Hampi: River Tungabhadra and view over Anegundi
Before arriving in Mumbai, we followed a route across the Deccan plateau in the state of Karnataka. Broadly speaking this is the central belt of Southern India and is a little bit off the beaten tourist trail but home to many fascinating and beautiful UNESCO World Heritage sites. In a few towns, particularly Badami and Vijayapura, we hardly saw any other western tourists and, correspondingly the request for selfies intensified. It remains a mystery what on earth everyone is going to do with all these photos of us.
Elephant Stables and the Royal Rath (Chariot), Vitthala Temple, Hampi
Other than Gokarna (which was just a beach stop), our first proper stop on this route was Hampi where we spent the first 2 days exploring on bicycle in the searing heat. Needless to say, we were sufficiently saddle-sore to be pleased to spend our third day of sight-seeing on foot. The cycling was not without incident too: as we left the museum, it became clear that one of the bikes had a big puncture: now whether the fact that we had had a minor disagreement with the “parking attendant” about whether a parking fee was due (and if so, how much) was in any way related to the sudden arrival of the puncture remains unclear (nb: we did pay the stated amount on the “parking ticket” albeit this was for motor bikes rather than pedal bikes).

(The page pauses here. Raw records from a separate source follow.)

KCo2Mg9 (P6/mmm)

This crystal was derived from KCo2In9 (P6/mmm) by replacing In by Mg.

PBEsol: plane-wave DFT (GPAW), gave the structure
MACE-MPA-0: machine-learned potential, relaxed for itself
LAK: meta-GGA DFT (VASP), at the PBEsol geometry
optB88-vdW: plane-wave DFT (VASP), relaxed for itself

Computing times, on virtual CPUs of a shared Intel Xeon server
Method | k-points | One run
PBEsol (GPAW) | 5×5×8 | 5.8 min on 8 CPUs
optB88-vdW (VASP) | 5×5×8 | not given
LAK (VASP) | 5×5×8 | not given
MACE-MPA-0 | n/a | under 1 s on 1 CPU
One run is the wall time to compute the 12-atom cell from scratch, at fixed geometry with those k-points, plus any analysis of its bands, orbitals and charges, which differs between methods.

The density of states is a broadened average over interpolated bands, and can be 20% or more from the value at the Fermi level itself. The spins were started parallel, and another order may lie lower.

data_KCo2Mg9
_symmetry_space_group_name_H-M 'P6/mmm'
_symmetry_Int_Tables_number 191
_cell_length_a 8.991
_cell_length_b 8.991
_cell_length_c 4.012
_cell_angle_alpha 90
_cell_angle_beta 90
_cell_angle_gamma 120
loop_
_atom_site_label
_atom_site_fract_x
_atom_site_fract_y
_atom_site_fract_z
K1 0 0 0
Co1 0.3333 0.6667 0
Mg1 0.2203 0.4407 0.5
Mg2 0 0.5 0

Formation energy (eV/atom): PBEsol gives 0.142, MACE-MPA-0 gives 0.114, optB88-vdW gives 0.065
Spin moment per atom (μB): PBEsol gives 0.02, LAK gives 0.23, optB88-vdW gives 0.00
Volume per atom (Å³): PBEsol gives 23.40, MACE-MPA-0 gives 23.84, optB88-vdW gives 23.58
Bulk modulus (GPa): MACE-MPA-0 gives 24
Density of states within 0.4 eV of E_F (states/eV per atom): PBEsol gives 0.71, LAK gives 0.57, optB88-vdW gives 0.70

It has no band gap in PBEsol, and the states at the Fermi level are mainly Co d.

At 0 K, MACE-MPA-0 finds no imaginary vibration in a supercell of 48 atoms. In PBEsol it is unstable against its elements.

However annoying as it was, because this is India, within 100 metres we found someone who was able to open up their roadside garage and fix it for us (for the princely sum of 30 rupees (about 35 pence)) so we were soon back on our Tour de Hampi (minus yellow jerseys).
Hampi is quite a surreal and very picturesque place – spread out over 32 square kilometres of boulder strewn terrain, there are lots of ruined temples (allegedly over 3,700 monuments) where once a magnificent Hindu capital stood until it was devastated by a six month Muslim siege in the late sixteenth century. Apparently up until recently you could actually stay in guesthouses and eat in restaurants which had been illegally built among some of the central ruins themselves although a government revamp programme has now taken place and cleared back some of these buildings away from the main drag, Hampi Bazaar. Still our guest house (one of our most basic to date albeit not the cheapest) was only a stone’s throw from the ruins and may be a target of a rumoured second phase of clearance. Due to its religious significance, meat and beer were not available here (at least not legally anyway!).
Our next stop was Badami and its nearby villages of Aihole (pronounced “I-o-lee” rather than any other unfortunate way) and Pattadakal (which is another UNESCO World Heritage site). These are home to various cave temples and a vast number of freestanding temples and made for a couple of days of interesting exploration. However, the number of pretty aggressive monkeys in Badami was something we could have done without: although we weren’t carrying any food, that didn’t seem to stop them going for our water but am pleased to report we did manage to win the Battle of the Water Bottle and came away unharmed.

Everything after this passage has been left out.